» **WHAT TO PRODUCE**
Reproduce word for word the lines between those holding "Cu₆Ca₂P₅ & No." and "InGaNAs & P3m1", inclusive, and nothing else from the data below.

» **THE RECORDS**

──────

DFT-HSE06 gives the point defect I(S) (next to 3 Nb) in NbMoS2Se2 [Imm2] (25% I) a density of states within about 0.4 eV of the Fermi level of 0.210 states/eV per atom. r2SCAN+rVV10 predicts that the point defect Au(Al) (site 2 of 2) in D022 vanadium trialuminide [I4/mmm] (1 in 27) has a density of states within about 0.4 eV of the Fermi level of 0.348 states/eV per atom.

Simulation summary

CdHgS2 (space group No. 33), ε_biax = -0.75% in the (001) plane / PET-OMat-S (machine-learned potential) / volume: 26.4 Å³/atom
Crystal & Symmetry & Functional & K_0 [GPa] \\
\hline
V-Al compound V4Al5 & I4/mmm & DFT-PBEsol & 142 \\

First-principles data

Compound & Space group & Case & Theory & Remark & Result \\
\hline
Al₈CuCoRu₂ & No. 123 & Pd substitutional on Ru (next to 8 Al and 2 Co), 1 in every 8 substituted & r2SCAN+rVV10 & - & D(E) averaged from about 0.4 eV below to about 0.4 eV above E_F 0.331 states/eV per atom \\
In2PSb & P3m1 & Zn substituting for In (next to 1 P and 3 Sb), 1 in 18 & DFT-PBEsol & - & D(E) averaged from about 0.4 eV below to about 0.4 eV above E_F 0.107 states/eV per atom \\
Sn₃HfTe₄S₄ & - & two-dimensional (2D) nanosheet & optB88-vdW & - & D(E) averaged from about 0.4 eV below to about 0.4 eV above E_F 0.211 states/eV per atom \\
Sn₇GaGe₈ & No. 8 & dopants close together & DFT-PBEsol & doubtful & D(E) averaged from about 0.4 eV below to about 0.4 eV above E_F 0.190 states/eV per atom; defect pairing energy (negative when pairing is favourable) 0.312 eV \\
theta-CuGa2 & P4/mmm & - & DFT (r2SCAN) & - & D(E) averaged from about 0.4 eV below to about 0.4 eV above E_F 0.217 states/eV per atom \\
Ti₄Si₃Ge & No. 65 & Sc substitutional on Ti (site 1 of 2), 6.25% Sc substitution & DFT-PBE & - & D(E) averaged from about 0.4 eV below to about 0.4 eV above E_F 0.656 states/eV per atom \\
TaMo3N4 & C2/m & W substituting for Mo (site 1 of 2), 8.33% W & DFT-PBEsol & - & D(E) averaged from about 0.4 eV below to about 0.4 eV above E_F 0.428 states/eV per atom \\
WAs2 & C2/m & - & AM05 & - & D(E) averaged from about 0.4 eV below to about 0.4 eV above E_F 0.421 states/eV per atom \\
Cu₅Mg₃ & No. 21 & - & revPBE+D3(BJ) & - & D(E) averaged from about 0.4 eV below to about 0.4 eV above E_F 0.280 states/eV per atom \\
Cu₆Ca₂P₅ & No. 139 & Te substitutional on P (site 1 of 3), 20% Te substitution & DFT (r2SCAN) & - & D(E) averaged from about 0.4 eV below to about 0.4 eV above E_F 0.290 states/eV per atom \\
InGaNAs & P3m1 & Si substituting for In, 1 in 9 & DFT-PBE & - & D(E) averaged from about 0.4 eV below to about 0.4 eV above E_F 0.264 states/eV per atom \\
MnLaSi & No. 129 & In substitutional on Si, 25% In substitution & DFT-PBE & - & D(E) averaged from about 0.4 eV below to about 0.4 eV above E_F 0.998 states/eV per atom; spin polarisation of the electronic states near the Fermi level -28.69 %; net spin magnetisation per cell 7.629 Bohr magnetons; maximum local spin moment 2.081 Bohr magnetons \\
At the r2SCAN+rVV10 level, 1T-VS2 (P-3m1) shows a states at the Fermi level per eV per atom of its element (V 3d) of 0.38 and a states at the Fermi level per eV per atom of its element (S 3p) of 0.031.

According to r²SCAN, RhTi$_{3}$S$_{6}$ (R$\bar{3}$, no. 148) has a nearest neighbours (Ti–S) of 2.41 Å and a nearest neighbours (Rh–S) of 2.42 Å.

At the r²SCAN level, Sc$_{2}$AuSn (I4/mmm, no. 139) shows a resistivity times mean free path along worst axis of 19.4 ×10⁻¹⁶ Ω m².

At the r²SCAN level, TiAgSn (P6$_{3}$/mmc, no. 194) shows a net moment of 0.0 μB/atom.

According to r2SCAN+rVV10, Cs$_{4}$Sc$_{3}$NpSe$_{8}$ (R$\bar{3}$m, no. 166) has a field gradient Vzz (Sc) of 0.78 ×10²¹ V/m², a field gradient's asymmetry (Sc) of 0.75, a quadrupole coupling size (Sc) of 4.17 MHz and a highest NQR line (Sc) of 0.839 MHz.

According to r2SCAN+rVV10, Cs2NaScSb2 (Ibam) has an electrons per atom (filled shells, Cs 5p) of 6.0, a band centre from the valence band top (filled shells, Cs 5p) of -9.53 eV, an electrons per atom (filled shells, Sc 3d) of 1.6, a band centre from the valence band top (filled shells, Sc 3d) of -1.08 eV, an electrons per atom (filled shells, Sb 5s) of 1.7 and a band centre from the valence band top (filled shells, Sb 5s) of -7.96 eV.

According to r2SCAN+U, C$_{16}$H$_{12}$N$_{4}$O$_{22}$Rb$_{2}$U (P$\bar{1}$, no. 2) has a mean Bader basin volume (Rb) of 27.2 Å³, a mean Bader basin volume (U) of 14.9 Å³, a mean Bader basin volume (C) of 6.2 Å³, a mean Bader basin volume (O) of 17.6 Å³, a mean Bader basin volume (N) of 14.2 Å³ and a mean Bader basin volume (H) of 1.7 Å³.

According to r²SCAN, ZrRu6P4 (P-6m2) has a mean Bader basin volume (Zr) of 13.2 Å³, a mean Bader basin volume (Ru) of 14.2 Å³ and a mean Bader basin volume (P) of 12.9 Å³.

We ran DFT-r2SCAN on pyrochlore Y₂V₂O₇ and found that its maximum local magnetic moment is 0.84 μ_B, its magnetic polarization J is 0.19 T, its unsigned degree of spin polarisation at E_F is 100 % and its FM stabilisation energy against the most favourable competing order is 9 meV per magnetic atom.

We ran DFT-r2SCAN on Cu3Ru4O12 (Im-3) and found that its maximum local magnetic moment is 1.13 μ_B, its magnetic polarization J is 0.41 T, its unsigned degree of spin polarisation at E_F is 97 % and its FM stabilisation energy against the most favourable competing order is 28 meV per magnetic atom.

When ZnMnFe₄O₈ (F4̄3m, no. 216) is calculated with r2SCAN+U, the maximum local magnetic moment is 4.00 μ_B, the magnetic polarization J is 1.14 T and the FM stabilisation energy against the most favourable competing order is -113 meV per magnetic atom. Experimentally, Mn0.5Zn0.5Fe2O4 (alloy, Fd-3m) has a saturation magnetisation of 0.25 T (ceramic).

When Ba2Cu2Al (R-3m) is calculated with DFT-r2SCAN (remark: the magnetic order is undecided), the maximum local magnetic moment is 0.02 μ_B, the magnetic polarization J is 0.02 T and the unsigned degree of spin polarisation at E_F is 5 %.

We ran DFT-r2SCAN on Cr₄Al (I4/m, no. 87) and found that its maximum local magnetic moment is 2.47 μ_B, its magnetic polarization J is 0.00 T and its FM stabilisation energy against the most favourable competing order is -303 meV per magnetic atom.

When LaFeSi₂ (Cmcm, no. 63) is calculated with DFT-r2SCAN, the maximum local magnetic moment is 2.28 μ_B, the magnetic polarization J is 0.00 T, the unsigned degree of spin polarisation at E_F is 0.00 % and the FM stabilisation energy against the most favourable competing order is -22 meV per magnetic atom.

We ran DFT-r2SCAN on SrCo₂Ge₂ (I4/mmm, no. 139) and found that its maximum local magnetic moment is 1.34 μ_B, its magnetic polarization J is 0.00 T, its unsigned degree of spin polarisation at E_F is 0.00 % and its FM stabilisation energy against the most favourable competing order is -31 meV per magnetic atom.

When 1T-Gd2CCl2 (P-3m1) is calculated with r2SCAN+rVV10 (remark: the magnetic order is undecided), the maximum local magnetic moment is 6.96 μ_B, the magnetic polarization J is 0.00 T and the FM stabilisation energy against the most favourable competing order is 0.0 meV per magnetic atom.

When Co₃Os (Fm3̄m, no. 225) is calculated with DFT-r2SCAN, the maximum local magnetic moment is 2.15 μ_B, the magnetic polarization J is 1.79 T, the unsigned degree of spin polarisation at E_F is 59 % and the FM stabilisation energy against the most favourable competing order is 127 meV per magnetic atom.

When Ti₅CuSn₃ (P6₃/mcm, no. 193) is calculated with r2SCAN+rVV10, the maximum local magnetic moment is 0.63 μ_B, the magnetic polarization J is 0.17 T, the unsigned degree of spin polarisation at E_F is 9 % and the FM stabilisation energy against the most favourable competing order is 6 meV per magnetic atom.

When Y₂Mn₂O₇ (Fd3̄m, no. 227) is calculated with DFT-r2SCAN, the maximum local magnetic moment is 2.58 μ_B, the magnetic polarization J is 0.58 T and the FM stabilisation energy against the most favourable competing order is 1 meV per magnetic atom. In the lab, it shows a saturation moment per atom of 0.4818 μB (powder, 5 K, magnetization versus field).

When Bi₇Cu₁₆NbO₃₂ (C2, no. 5) is calculated with r2SCAN+U (remark: the magnetic order is undecided), the maximum local magnetic moment is 0.65 μ_B, the magnetic polarization J is 0.00 T and the FM stabilisation energy against the most favourable competing order is -5 meV per magnetic atom.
Computed values

Zn2BiTlCl8 (R-3); r²SCAN shifted to the HSE06 gap + SOC; lowest photon energy with direct absorption coefficient α_dir ≥ 1 μm⁻¹: 3.51 eV; theoretical absorption onset energy minus bandgap: 0.04 eV; lowest photon energy with direct absorption coefficient α_dir ≥ 10 μm⁻¹: 3.76 eV; α_direct at λ = 589 nm: 0.00 per μm; limiting efficiency of a 0.5-micrometre-thick solar cell based on the direct absorption spectrum: 1.2 %
VO2 (Imm2); DFT-HSE06; theoretical band gap: 1.68 eV [expt.: VO2 (monoclinic, P21/c): band gap 0.7 eV (low-temperature semiconducting phase)]
C6H8N10O10 (P-1); r²SCAN+rVV10; C 2p orbital occupancy per atom: 2.0; centre of gravity of the occupied C 2p states with respect to the top of the valence band: -5.12 eV; H 1s orbital occupancy per atom: 0.4; centre of gravity of the occupied H 1s states with respect to the top of the valence band: -7.50 eV; O 2p orbital occupancy per atom: 4.3; centre of gravity of the occupied O 2p states with respect to the top of the valence band: -3.72 eV
VCs2I4Br2 (P-1); r²SCAN+U+rVV10; formation energy from the elements: -1.15 eV per atom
DFT results

- Ag4SnSb [P4/mmm], +0.5% biaxial strain in the (110) plane: r²SCAN mean atomic volume 20.4 Å³ per atom
- BeAg2SnSe4 [I-4]: HSE mean atomic volume 24.6 Å³ per atom
- CaY₂Te₃ [P3̄m1, No. 164]: r²SCAN mean atomic volume 30.2 Å³ per atom
- Ta₅V [P4/mmm, No. 123]: r²SCAN mean atomic volume 17.3 Å³ per atom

DFT results

* caesium magnesium phosphate (No. 62): DFT-r2SCAN enthalpy of formation -2.73 eV per atom
* MgAl₇ (No. 225): DFT (LDA) enthalpy of formation 0.01 eV per atom
* TmRhGe (No. 62): DFT-r2SCAN enthalpy of formation -1.08 eV per atom
* cerussite (lead(II) carbonate): HSE06+D3 enthalpy of formation -1.42 eV per atom; vs expt.: formation enthalpy = -699.2 kJ/mol (cerussite, 298.15 K)
* Sc₂Zr₅O₁₃ (No. 1): DFT-r2SCAN enthalpy of formation -3.73 eV per atom
* LaGeH (Cmcm): DFT-r2SCAN enthalpy of formation -0.89 eV per atom
* V₁₂AuGa₃ (No. 47): DFT-r2SCAN enthalpy of formation -0.22 eV per atom
* wurtz-stannite Cu₂MgSiS₄: DFT-r2SCAN enthalpy of formation -0.85 eV per atom
* palmierite-type tribasic barium phosphate: r2SCAN+rVV10 enthalpy of formation -3.22 eV per atom; vs expt.: formation enthalpy = -998 kcal/mol (298 K)
* Sr₃ZnO₄ (No. 167): DFT-r2SCAN enthalpy of formation -2.59 eV per atom
* Sr₂Ga₂O₅ (No. 61): r2SCANh enthalpy of formation -2.61 eV per atom
* sulvanite Cu3NbSe4 (P-43m): DFT-r2SCAN enthalpy of formation -0.61 eV per atom
* BaBi₂O₄ (No. 12): DFT-r2SCAN enthalpy of formation -1.83 eV per atom
* Ag2CdSnSe2S2 (C2): DFT-r2SCAN enthalpy of formation -0.44 eV per atom
* Ba₂CuSn₃ (No. 69): r2SCAN+rVV10 enthalpy of formation -0.65 eV per atom
* SrV₂O₅ (No. 59): r2SCAN+U enthalpy of formation -2.81 eV per atom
Computed values

[PET-MAD-S 1.6 (machine-learned potential)] PtSiSb in Pbca, neutral Si vacancy, 24-atom cell, from the pure elements: defect formation enthalpy ΔH_f = 1.8 eV
[DFT-PBEsol] Ru2TaHf3 in P4/mmm, neutral ruthenium-on-tantalum antisite defect (RuTa), supercell size: 24 atoms, reference: pure elements: defect formation enthalpy ΔH_f = -0.7 eV
[DFT-HSE06] Li3ClI2 in Imm2, neutral Cl vacancy, 30-atom cell, from the pure elements: defect formation enthalpy ΔH_f = 4.8 eV
[DFT-PBEsol] InIrO4 in P2_1/c, neutral indium-on-iridium antisite defect (InIr), supercell size: 24 atoms, reference: pure elements: defect formation enthalpy ΔH_f = -0.2 eV
[DFT (LDA)] IrSc3O6 in R-3, neutral iridium vacancy (VIr) (site 1 of 2), supercell size: 40 atoms, reference: pure elements (remark: doubtful: it includes the strain energy of another functional's geometry): defect formation enthalpy ΔH_f = 2.0 eV
[DFT-PBEsol] AlGa5N6 in Pm, neutral gallium vacancy (VGa) (site 5 of 5), supercell size: 24 atoms, reference: pure elements (remark: doubtful): defect formation enthalpy ΔH_f = 7.3 eV
[MACE-MPA-0 (machine-learned potential)] CoCr2B2 in P4/mbm, neutral boron vacancy (VB), supercell size: 40 atoms, reference: pure elements: defect formation enthalpy ΔH_f = 2.3 eV
[DFT-HSE06] YGe2TaO8 in I-4, neutral O vacancy (site 1 of 2), 24-atom cell, from the pure elements: defect formation enthalpy ΔH_f = 3.9 eV
[WC] Ni2Se3S, neutral nickel-on-selenium antisite defect (NiSe) (site 3 of 3) in a sheet, supercell size: 36 atoms, reference: pure elements (remark: doubtful: it includes the strain energy of another functional's geometry): defect formation enthalpy ΔH_f = 1.9 eV
[r2SCAN+SOC] LiReO3 in R3c, neutral Li-on-Re antisite, 40-atom cell, from the pure elements (remark: doubtful: it includes the strain energy of another functional's geometry): defect formation enthalpy ΔH_f = -2.2 eV
[DFT-PBEsol] SnPt5Sb in P4/mmm, neutral platinum vacancy (VPt) (10-fold site), supercell size: 28 atoms, reference: pure elements: defect formation enthalpy ΔH_f = 0.8 eV
[DFT-PBEsol] SnIn3 in P4/mmm, neutral tin vacancy (VSn), supercell size: 32 atoms, chemical potential limit: In-rich (remark: doubtful): defect formation enthalpy ΔH_f = 0.4 eV
[DFT-PBEsol] GaIn9Mg2 in P4/mmm, neutral interstitial magnesium (Mg_i), supercell size: 24 atoms, reference: pure elements: defect formation enthalpy ΔH_f = 0.1 eV
[SevenNet-0 (machine-learned potential)] PtNaRbF6 in P312, neutral interstitial hydrogen atom (H_i), supercell size: 27 atoms, reference: pure elements: defect formation enthalpy ΔH_f = -0.8 eV
[DFT-r2SCAN] Ti2HfBa3O9 in P-3m1, neutral titanium vacancy (VTi), supercell size: 30 atoms, reference: pure elements: defect formation enthalpy ΔH_f = 16.1 eV
[DFT-r2SCAN] Al5PtCo2Ir2 in C2/m, neutral platinum-on-iridium antisite defect (PtIr), supercell size: 30 atoms, reference: pure elements: defect formation enthalpy ΔH_f = 0.0 eV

First-principles data

MS0 run on WNi3Zn2 (P4/mmm), (101) surface, 7.7 Å film finished: workfunction = 4.43 eV
hybrid DFT (HSE06) run on Ni8Sn2Sb (Immm, orthorhombic), (001) surface, 16.4 Å thin film finished: workfunction = 4.50 eV
DFT-PBEsol run on Sc4Co2Au, (0001)-oriented film, thickness ≈ 14 Å, indices referred to the ordered cell finished: workfunction = 2.75 eV
r2SCAN+SOC run on NbPt2 (Immm), (100) surface, 5.6 Å film finished: workfunction = 4.70 eV
DFT (r2SCAN) run on Ba3Ag2Sn2 (C2/m, monoclinic), (010) surface, 12.4 Å thin film finished: workfunction = 2.66 eV
TM run on Mg2YAu2 (I4/mmm), (100) surface, 4.0 Å film finished: workfunction = 3.72 eV
optB86b-vdW run on Pt2PdTe6 (P-31m, trigonal), (11-20) surface, 10.5 Å thin film (remark: doubtful: the cell, or its vacuum, may be too small for this result) finished: workfunction = 5.03 eV
DFT (LDA) run on NaHg (Cmcm, orthorhombic), (001) surface, 7.7 Å thin film finished: workfunction = 3.20 eV
DFT (r2SCAN) run on SrCo2Ga2 (I4/mmm), (100) surface, 6.2 Å film finished: workfunction = 3.46 eV
DFT (r2SCAN) run on ordered Ca3Ga0.5Al0.5 (I4/mmm, tetragonal), (100) surface, 5.2 Å thin film finished: workfunction = 2.84 eV
hybrid DFT (HSE06) run on SrNiGe2 (R-3m, rhombohedral), (11-20) surface, 8.0 Å thin film finished: workfunction = 3.56 eV
vdW-DF3-opt2 run on Hf2ZrC3 (I4/mmm, tetragonal), (110) surface, 9.3 Å thin film finished: workfunction = 4.25 eV
DFT-PBEsol run on Sc2Ir3Ga (P-3m1, trigonal), (10-10) surface, 11.5 Å thin film finished: workfunction = 4.06 eV
DFT-PBEsol run on V2Se3 (Cm), (010) surface, 10.3 Å film finished: workfunction = 4.81 eV
DFT-PBEsol run on LaZnAl (C2/m, monoclinic), (110) surface, 7.9 Å thin film finished: workfunction = 3.24 eV
LAK run on AuSnAs (C2, monoclinic), (100) surface, 13.3 Å thin film finished: workfunction = 4.90 eV
DFT (r2SCAN) run on Sc4PdAg3 (P4/mmm, tetragonal), (110) surface, 9.4 Å thin film finished: workfunction = 3.54 eV
DFT (r2SCAN) run on NiAu2Zn3 (P4/mmm, tetragonal), (101) surface, 8.6 Å thin film finished: workfunction = 4.37 eV
DFT (LDA) run on silicon monotelluride (SiTe) (P-3m1, trigonal), two-dimensional (2D) nanosheet, 1L (remark: doubtful) finished: workfunction = 3.75 eV
DFT (r2SCAN) run on rock-salt thorium mononitride, (001) surface, 15.4 Å thin film finished: workfunction = 2.31 eV [experiment: ThN (Fm-3m): work function 3.1 eV]
DFT-PBEsol run on Mn2Fe2Co (R-3m, rhombohedral), (10-11) surface, 8.4 Å thin film (remark: doubtful) finished: workfunction = 4.41 eV
DFT-PBEsol run on Cu2InSn (Pmmn), (100) surface, 8.1 Å film finished: workfunction = 4.49 eV
DFT-PBEsol run on ScPtAgIn, (110)-oriented film, ca. 12 Å thick, outermost silver exchanged for gold finished: workfunction = 4.27 eV
HSE06+D3(BJ) run on zirconium ditelluride (ZrTe2) (R-3m, rhombohedral), two-dimensional (2D) nanosheet, 4 ML finished: workfunction = 4.95 eV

──────

» **EXPECTED OUTPUT**
Cu₆Ca₂P₅ & No. 139 & Te substitutional on P (site 1 of 3), 20% Te substitution & DFT (r2SCAN) & - & D(E) averaged from about 0.4 eV below to about 0.4 eV above E_F 0.290 states/eV per atom \\
InGaNAs & P3m1 & Si substituting for In, 1 in 9 & DFT-PBE & - & D(E) averaged from about 0.4 eV below to about 0.4 eV above E_F 0.264 states/eV per atom \\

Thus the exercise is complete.